A review of Lee Duigon The Thunder King (Vallecito, CA: Storehouse Press, 2011)
$14.00 289 pp ISBN: 978-1-891375-56-9
Reviewer: Forrest W. Schultz
Like the second book, the third one in the Bell Mountain saga adds more plot elements to the mix and provides deeper discussions of their significance. Perhaps there are some critics who may judge the result to be too advanced for a juvenile reader, but, in the immortal words of Mortimer Adler, “We need something over our heads to lift us up!”.
We learn more about the significance of the ringing of the Bell and about the decadence of t he Temple, especially that of its First Prester, who is first in wickedness, not in piety. And we see ever more clearly the parallel between the teaching in the Secret Scrolls and the doctrines in the Bible, and between the history of Obann and the history or Israel and the Church.
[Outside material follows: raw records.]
Predictions of a model fitted to DFT for known or invented materials

compound, symmetry, case, method, surface energy [J/m^2]
arsenic anhydride(112), Pnma, -, ML-r²SCAN, 0.56
MnRh2Si2, I4/mmm, (100) surface, ML-r²SCAN, 1.72
Ag8Bi3Ge4WO16(1-10), P1, -, ML-r²SCAN, 0.45
Sr2Ga3Ge, Pmm2, (211) surface, ML-r2SCAN+rVV10, 0.96
PtOF2(131), C2/m, -, ML-r²SCAN, 0.56
Nb5N2(001), P21, -, ML-r²SCAN, 2.62
Sr7ScZn17Ru21Rh4(21-31), P6/mmm, -, ML-r²SCAN, 1.46
NiPdSi2(101), Pmn21, -, ML-r²SCAN, 1.45
lanthanum sesquioxide(0001), P-3m1, -, ML-r²SCAN, 0.79
Ca2P(10-17), R-3m, -, ML-r²SCAN, 0.52
Sr4Ca4Ti3Ge5O24(011), P1, -, ML-r²SCAN, 1.25
Ra2YBiO6(211), Fm-3m, -, ML-r²SCAN, 1.23
IrTiFe4(21-30), P63mc, -, ML-r²SCAN, 2.55
AlFe2B2(120), Pmc21, -, ML-r²SCAN, 2.20
YCrSi2(110), Cmcm, -, ML-r²SCAN, 1.49
Li2PdSe4I4Br4(211), I-4, -, ML-r2SCAN+rVV10, 0.22
Cs2PbC14Bi6(0001), P-3, -, ML-r2SCAN+rVV10, 0.16
GeSnTe4, Cmc21, (010) surface, ML-r2SCAN+rVV10, 0.20
Hf7Hg10N2(201), P213, -, ML-r²SCAN, 1.10
Y4Mg11Si2PdAu6(0001), P3m1, -, ML-r²SCAN, 0.94
NaCdAs, Pnma, (012) surface, ML-r2SCAN+rVV10, 0.63
Fe16Ni7Ge(20-1), Cm, -, ML-r²SCAN, 2.27
Mg2Ag5In5, Pmmm, (210) surface, ML-r²SCAN, 0.59
LiCuMgGeS4(10-1), Pc, -, ML-r²SCAN, 0.46
ReTeS(110), P213, -, ML-r²SCAN, 0.74
NbVGeC(10-10), P63mc, -, ML-r²SCAN, 1.84
Ba3TeAs2S10(010), P-1, -, ML-r²SCAN, 0.25
Nd2SeS2, P-1, (201) surface, ML-r2SCAN+rVV10, 0.67
YMgAl(10-11), P-62m, -, ML-r²SCAN, 1.30
TaCa2(210), I4/mmm, -, ML-r²SCAN, 0.65
Ga2TiO5(10-3), P21, -, ML-r²SCAN, 1.10
SnGeP2O6, I41/amd, (100) surface, ML-r²SCAN, 0.17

But it needs to be borne in mind that the story is a fantasy — a story in its own right — not an allegory. As the biographical sketch of the author on the rear jacket makes clear, Lee Duigon loves both fantasy literature and sound theology. And, contra much of popular opinion, there is no discord between the two because, after all, God is the greatest story-writer of all — history is His Story, because it is His fantasy that became reality when He created the world. Amen!